- **Exercise directions**:
From the entries, copy out every line in which the word "band" is found.

- **Given data**:

Computed values

Within r2SCAN+rVV10 and r2SCAN, MoO2Br2 (Cc) (remark: signs depend on the cell's orientation) is found to have a piezoelectric coefficient d$_{31}$ of 3.0 pC/N, a piezoelectric coefficient d$_{32}$ of 30.5 pC/N, a piezoelectric coefficient d$_{33}$ of -44.1 pC/N and a piezoelectric coefficient d$_{35}$ of 21.7 pC/N.
RbBe$_2$B$_2$O$_4$(BO$_3$) (Pmn2$_1$) was studied in r²SCAN (remark: signs depend on the cell's orientation), where its piezoelectric coefficient d$_{15}$ equals 2.1 pC/N, its piezoelectric coefficient d$_{24}$ equals 5.4 pC/N, its piezoelectric coefficient d$_{31}$ equals 1.3 pC/N, its piezoelectric coefficient d$_{32}$ equals -3.8 pC/N and its piezoelectric coefficient d$_{33}$ equals 0.9 pC/N.
MnHf(SO$_4$)$_3$ (R3c) was studied in r2SCAN+U and HSE06 (remark: signs depend on the cell's orientation), where its piezoelectric coefficient d$_{15}$ equals 0.3 pC/N, its piezoelectric coefficient d$_{22}$ equals 2.0 pC/N, its piezoelectric coefficient d$_{31}$ equals -0.6 pC/N and its piezoelectric coefficient d$_{33}$ equals 0.1 pC/N.
Within r2SCAN+U and HSE06, Y$_2$CrVO$_8$ (F222) (remark: signs depend on the cell's orientation) is found to have a piezoelectric coefficient d$_{14}$ of -6.5 pC/N, a piezoelectric coefficient d$_{25}$ of 0.2 pC/N and a piezoelectric coefficient d$_{36}$ of -1.3 pC/N.
Within r2SCAN+rVV10 and r2SCAN, AgAlSiTe4 (I-4) (remark: signs depend on the cell's orientation) is found to have a piezoelectric coefficient d$_{14}$ of 2.6 pC/N, a piezoelectric coefficient d$_{15}$ of 1.1 pC/N, a piezoelectric coefficient d$_{31}$ of 0.7 pC/N and a piezoelectric coefficient d$_{36}$ of 1.4 pC/N.
ScNb$_3$(PO$_4$)$_6$ (R3) was studied in r²SCAN (remark: signs depend on the cell's orientation), where its piezoelectric coefficient d$_{11}$ equals -0.3 pC/N, its piezoelectric coefficient d$_{14}$ equals 1.1 pC/N, its piezoelectric coefficient d$_{15}$ equals 0.2 pC/N, its piezoelectric coefficient d$_{22}$ equals 0.5 pC/N, its piezoelectric coefficient d$_{31}$ equals 0.9 pC/N and its piezoelectric coefficient d$_{33}$ equals -1.9 pC/N.
ZnMnGa$_4$S$_8$ (C2) was studied in r2SCAN and HSE06 (remark: signs depend on the cell's orientation), where its piezoelectric coefficient d$_{14}$ equals 0.2 pC/N, its piezoelectric coefficient d$_{16}$ equals 2.5 pC/N, its piezoelectric coefficient d$_{21}$ equals 2.2 pC/N, its piezoelectric coefficient d$_{22}$ equals 0.0 pC/N, its piezoelectric coefficient d$_{23}$ equals -2.2 pC/N and its piezoelectric coefficient d$_{25}$ equals -1.3 pC/N.
Within r²SCAN, half-Heusler TbNiSb (F$\bar{4}$3m) (remark: signs depend on the cell's orientation) is found to have a piezoelectric coefficient d$_{14}$ of 7.2 pC/N.
IrF$_4$ (iridium(IV) fluoride) (Fdd2) was studied in r2SCAN and HSE06 (remark: signs depend on the cell's orientation), where its piezoelectric coefficient d$_{15}$ equals -0.3 pC/N, its piezoelectric coefficient d$_{24}$ equals 4.1 pC/N, its piezoelectric coefficient d$_{31}$ equals -0.7 pC/N, its piezoelectric coefficient d$_{32}$ equals -0.2 pC/N and its piezoelectric coefficient d$_{33}$ equals 10.4 pC/N.
Within r²SCAN, IrPTe (P2$_1$3) (remark: signs depend on the cell's orientation) is found to have a piezoelectric coefficient d$_{14}$ of 1.8 pC/N.
Hf$_3$O$_3$N$_2$ (Cm) was studied in r²SCAN (remark: signs depend on the cell's orientation), where its piezoelectric coefficient d$_{31}$ equals -0.3 pC/N, its piezoelectric coefficient d$_{32}$ equals 0.0 pC/N, its piezoelectric coefficient d$_{33}$ equals 1.8 pC/N and its piezoelectric coefficient d$_{35}$ equals 2.8 pC/N.
Cu$_2$InAlSe$_2$S$_2$ (P1) was studied in r²SCAN (remark: signs depend on the cell's orientation), where its piezoelectric coefficient d$_{21}$ equals -0.9 pC/N, its piezoelectric coefficient d$_{22}$ equals -0.4 pC/N, its piezoelectric coefficient d$_{23}$ equals 0.7 pC/N, its piezoelectric coefficient d$_{24}$ equals 0.3 pC/N, its piezoelectric coefficient d$_{25}$ equals -3.6 pC/N and its piezoelectric coefficient d$_{26}$ equals 0.7 pC/N.
Within r²SCAN, KSmP$_2$S$_6$ (P2$_1$) (remark: signs depend on the cell's orientation) is found to have a piezoelectric coefficient d$_{34}$ of 5.8 pC/N and a piezoelectric coefficient d$_{36}$ of 0.0 pC/N.
AgMgAsO4 (I-4) was studied in r²SCAN (remark: signs depend on the cell's orientation), where its piezoelectric coefficient d$_{14}$ equals -10.4 pC/N, its piezoelectric coefficient d$_{15}$ equals -2.3 pC/N, its piezoelectric coefficient d$_{31}$ equals 0.4 pC/N and its piezoelectric coefficient d$_{36}$ equals -15.8 pC/N.
BaMg$_3$(CO$_3$)$_4$ (R32) was studied in r²SCAN (remark: signs depend on the cell's orientation), where its piezoelectric coefficient d$_{11}$ equals 4.8 pC/N and its piezoelectric coefficient d$_{14}$ equals -8.9 pC/N.
Within r2SCAN+rVV10 and r2SCAN, I-copper tungsten selenide (remark: signs depend on the cell's orientation) is found to have a piezoelectric coefficient d$_{14}$ of -4.7 pC/N and a piezoelectric coefficient d$_{36}$ of 2.0 pC/N.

| Crystal | Space group | Case | measured | Theory | Remark | Result |
|---|---|---|---|---|---|---|
| PtHf | P2₁/m | - | PtHf (phase not stated): formation enthalpy = -226.7 kJ/mol (crystal structure not reported) | PBEsol | doubtful: it relaxed to a cell whose proportions differ from the given one's by over 8% | ΔEf -1.11 eV atom⁻¹ |
| Mn₈N | Fm3̄m | - | - | HSE06 | - | total magnetic moment per atom 3.91 μ_B/atom |
| Cu₂SrSiTe₄ | I222 | - | - | optB88-vdW | - | V/N 29.8 A^3/atom |
| NiCoPd₂Ca₂P₄ | C222 | - | - | r2SCAN | - | mean density of states in a window of roughly ±0.4 eV centred on EF 0.446 states/eV per atom; spin polarization near the Fermi level -17.12 %; ω_max(Γ) of the simulation cell 383.9 cm^-1; largest local magnetic moment (spin contribution) 1.391 μ_B; mixing energy relative to CaPdNiP₂ and CaPdCoP₂ in the I4̄m2 structure 4.518 meV per atom |
| TaAl₂C₃ | P3̄m1 | (101̄0) plane strained biaxially by +1% | - | r2SCAN | - | V/N 10.4 A^3/atom |
| NiFe₂Hf₃ | P4/mmm | ε_[100] = +1%, uniaxial | - | HSE06 | - | V/N 15.6 A^3/atom |
| InAlO3 | Cmc21 | - | - | AK13 | - | calculated band gap 3.88 eV |
| AlCuNi | Amm2 | - | - | r2SCAN | - | ΔEf -0.20 eV atom⁻¹ |
| AlGaP₂ | Pmm2 | - | - | r2SCAN+D3(BJ)-ATM | - | wavenumber of the lowest-lying optical phonon at the Brillouin zone centre (negative if imaginary) 83.12 cm^-1; direction-averaged optical dielectric constant 8.260; polarization-averaged long-wavelength refractive index 2.874 |
| alpha-cristobalite germania | - | (110) plane strained biaxially by +2% | unstrained GeO2 (phase not stated): static permittivity = 7.44 (in the basal plane, 298 K, infrared) | r2SCAN+D3(BJ)-ATM | - | low-frequency dielectric constant 5.3 |
| HfSn2GeO8 | Cmm2 | - | - | r2SCAN+D3(BJ) | - | hole effective mass (harmonic mean over directions) 1.627 m₀ |
| TiSiO₄ (titanium orthosilicate) | I4̄m2 | - | - | LDA | doubtful | CBM effective mass 1.02 m₀ |
| Co9Al2Ga | Immm | - | - | SevenNet-0 (machine-learned potential) | - | Voigt–Reuss–Hill shear modulus 57.50 GPa; E_VRH 157.4 GPa; ω_max(Γ) of the simulation cell 331.7 cm^-1; mixing energy relative to Co₃Al and Co₃Ga in the Fm3̄m structure -6.399 meV per atom; Voigt-Reuss-Hill Poisson ratio ν_VRH 0.369; polycrystalline longitudinal sound velocity 5.887 km/s |
| BiTi₂ | I4/mmm | - | - | PBEsol | - | V/N 19.7 A^3/atom |
| MoTa₂ | Fmmm | - | - | r2SCAN | - | electron-phonon coupling constant λ 0.556; electron mean free path (EMFP) at room temperature 6.889 nm |
| AlAg₂Sr | R3m | at the lattice parameters of SrAg₂Zn | - | HSE06 | - | calculated band gap 0.00 eV |
| ZnAs₂ (zinc diarsenide) | I4₁22 | - | ZnAs2 (P21/c): volume = 23.29 Å³/atom (diffraction) | SevenNet-0 (machine-learned potential) | - | V/N 22.2 A^3/atom |
| Ga₃AgSc₂ | Pmm2 | 16 GPa | - | HSE06 | - | V/N 15.9 A^3/atom |
| AlTa₄Ge | I422 | - | - | HSE06 | - | mean density of states in a window of roughly ±0.4 eV centred on EF 0.448 states/eV per atom |
| ScP (scandium phosphide) | P6₃/mmc | - | ScP (Fm-3m): formation enthalpy = -343 kJ/mol (298 K, Knudsen effusion at 1767-2209 K) | HSE06 | doubtful: it includes the strain energy of another functional's geometry | ΔEf -1.66 eV atom⁻¹ |
| BiSrNa₂F | P4/mmm | - | - | r2SCANh | - | calculated minimum direct energy gap 1.425 eV |
| Ga₃Co₄Mn | R3̄m | - | - | PET-OMat-S (machine-learned potential) | - | wavenumber of the lowest-lying optical phonon at the Brillouin zone centre (negative if imaginary) 126.0 cm^-1 |
| In₄TlBr₅ | Immm | - | - | r2SCAN | doubtful | hole effective mass (harmonic mean over directions) 0.342 m₀ |
| GeSi₈C | R3m | 4 GPa | - | HSE06 | - | mean density of states in a window of roughly ±0.2 eV centred on EF 0.019 states/eV per atom |
| GaCo₂Mg₃ | P4/mmm | - | - | HSE06 | doubtful: it relaxed to a cell whose proportions differ from the given one's by over 8% | bulk modulus B0 59 GPa |
| L12 Pt₃Cr | Pm3̄m | (001) plane strained biaxially by -1.5% | unstrained Pt3Cr (Cu3Au type, Pm-3m): saturation moment per atom = 0.545 μB (0 K, ordered state) | HSE06 | - | total magnetic moment per atom 0.71 μ_B/atom |
| TaSiTe | P4/nmm | - | - | r2SCAN+D3(BJ) | - | mean density of states in a window of roughly ±0.4 eV centred on EF 0.409 states/eV per atom |
| HgGeSe | P3m1 | - | - | PBEsol | without LO-TO splitting | highest-frequency Γ mode without LO–TO splitting 177 cm^-1 |
| ZrSrN₂ | P4/nmm | - | - | AM05 | - | V/N 16.7 A^3/atom |
| SnTi₂Mg | P4/mmm | - | - | HSE06 | - | calculated band gap 0.00 eV |
| Zn₅CaO₆ | P31m | - | - | r2SCAN | - | wavenumber of the lowest-lying optical phonon at the Brillouin zone centre (negative if imaginary) 97.60 cm^-1; direction-averaged lattice contribution to the thermal conductivity at room temperature 12.88 W m⁻¹ K⁻¹; lattice contribution to the thermal conductivity normal to the c axis at room temperature 12.35 W m⁻¹ K⁻¹; orientation-averaged phonon thermal conductivity at room temperature for isotopically pure material 13.43 W m⁻¹ K⁻¹ |
| Al₄CuIr₂Ru | P4mm | - | - | r2SCAN+D3(BJ) | - | ΔEf -0.81 eV atom⁻¹ |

Calculated properties

PET-OMat-S (machine-learned potential) run on MoTi₂Si₆ (space group #21) finished: formation energy from the elements = -0.53 eV atom⁻¹
GGA-PBEsol run on Mg₂Cl₃Br (space group #187) finished: formation energy from the elements = -1.64 eV atom⁻¹
PET-OMat-S+D3(BJ) (machine-learned potential) run on TiHf₃S₈ (space group #10), 2D sheet, thickness 1 layer finished: formation energy from the elements = -1.53 eV atom⁻¹
MACE-MPA-0 (machine-learned potential) run on Ga4PAs2Sb (space group Pm) finished: formation energy from the elements = -0.29 eV atom⁻¹
MS2 run on Ag₂SbPS₆ (space group #8) (remark: doubtful: it includes the strain energy of another functional's geometry) finished: formation energy from the elements = -0.08 eV atom⁻¹
rev-vdW-DF2 run on BiSnSbTe₄ (space group #160) finished: formation energy from the elements = -0.22 eV atom⁻¹
MACE-MPA-0 (machine-learned potential) run on Cu₂SeO₅ (space group #12) finished: formation energy from the elements = -0.71 eV atom⁻¹
r2SCAN+D4 run on dibismuth tritelluride (space group #166) (remark: doubtful: it includes the strain energy of another functional's geometry) finished: formation energy from the elements = -0.26 eV atom⁻¹; vs measured: formation enthalpy = -77.4 kJ/mol (298 K)
DFT-LDA run on Pt₂GeSi (space group #51) (remark: doubtful: it includes the strain energy of another functional's geometry) finished: formation energy from the elements = -0.46 eV atom⁻¹
AM05 run on L10 PtFe (space group P4/mmm) (remark: doubtful: it includes the strain energy of another functional's geometry) finished: formation energy from the elements = -0.20 eV atom⁻¹; vs measured: formation enthalpy = -45.9 kJ/mol (give or take 0.02)
r²SCAN run on IrPt₃Si₄ (space group #8) finished: formation energy from the elements = -0.74 eV atom⁻¹
GGA-PBEsol run on lithium osmate (space group #167) finished: formation energy from the elements = -1.40 eV atom⁻¹
GGA-PBE run on PbSnSe2Te (space group R3m) (remark: doubtful: it includes the strain energy of another functional's geometry) finished: formation energy from the elements = -0.30 eV atom⁻¹
PET-MAD-S 1.6 (machine-learned potential) run on AlB₂N₂P (space group #44) finished: formation energy from the elements = -0.81 eV atom⁻¹
SevenNet-l3i5 (machine-learned potential) run on RuRhO4 (space group P21/c) finished: formation energy from the elements = -0.90 eV atom⁻¹
PBE+rVV10L run on Mo8MnCoPt2Ni4 (space group I4/mmm) (remark: doubtful: it includes the strain energy of another functional's geometry) finished: formation energy from the elements = -0.07 eV atom⁻¹
GGA-PBEsol run on betaII-trilithium vanadate finished: formation energy from the elements = -2.43 eV atom⁻¹
r²SCAN run on K₆Si₂O₇ (space group #14) finished: formation energy from the elements = -2.37 eV atom⁻¹
MACE-MPA-0 (machine-learned potential) run on GaInPSb (space group #156) finished: formation energy from the elements = -0.22 eV atom⁻¹
r²SCAN run on Fe2SbAsS2 (space group P21) (remark: doubtful: it includes the strain energy of another functional's geometry) finished: formation energy from the elements = -0.29 eV atom⁻¹
vdW-DF2 run on WCaPb₂O₆ (space group #87) finished: formation energy from the elements = -2.35 eV atom⁻¹
r²SCAN run on ZrHfSr₂O₆ (space group #53) (remark: doubtful: it includes the strain energy of another functional's geometry) finished: formation energy from the elements = -3.69 eV atom⁻¹
r2SCAN+D3(BJ)-ATM+SOC run on Ti₄S₄TeSe₃ (space group #156), 2D sheet, thickness 1 layer (remark: doubtful: it includes the strain energy of another functional's geometry) finished: formation energy from the elements = -1.32 eV atom⁻¹
PBE+D3 run on BiSb₃Se₃Te₃ (space group #8), 2D sheet, thickness 1 layer finished: formation energy from the elements = -0.16 eV atom⁻¹
GGA-PBEsol run on Pd₂SiGe (space group #4) (remark: doubtful: it includes the strain energy of another functional's geometry) finished: formation energy from the elements = -0.43 eV atom⁻¹
PET-MAD-S 1.6+D3(BJ) (machine-learned potential) run on In₄TeSeS₂ (space group #8), 2D sheet, thickness 1 layer finished: formation energy from the elements = -0.58 eV atom⁻¹
MACE-MPA-0 (machine-learned potential) run on MnVP2 (space group Pmn21) finished: formation energy from the elements = -0.66 eV atom⁻¹
AM05 run on CdYRbAs₂ (space group #36) (remark: doubtful: it includes the strain energy of another functional's geometry) finished: formation energy from the elements = -0.72 eV atom⁻¹
GGA-PBEsol run on In₅P₂AsSb₂ (space group #160) finished: formation energy from the elements = -0.10 eV atom⁻¹
LAK run on BiSb₃Te₆ (space group #6) (remark: doubtful: it includes the strain energy of another functional's geometry) finished: formation energy from the elements = -0.01 eV atom⁻¹
r²SCAN run on SnTiHf₄SiGeO₁₆ (space group #47) (remark: doubtful: it includes the strain energy of another functional's geometry) finished: formation energy from the elements = -3.10 eV atom⁻¹
DFT-LDA run on SnSiGe₂ (space group #122) (remark: doubtful: it includes the strain energy of another functional's geometry) finished: formation energy from the elements = 0.04 eV atom⁻¹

- **Solution for this task**:
| InAlO3 | Cmc21 | - | - | AK13 | - | calculated band gap 3.88 eV |
| AlAg₂Sr | R3m | at the lattice parameters of SrAg₂Zn | - | HSE06 | - | calculated band gap 0.00 eV |
| SnTi₂Mg | P4/mmm | - | - | HSE06 | - | calculated band gap 0.00 eV |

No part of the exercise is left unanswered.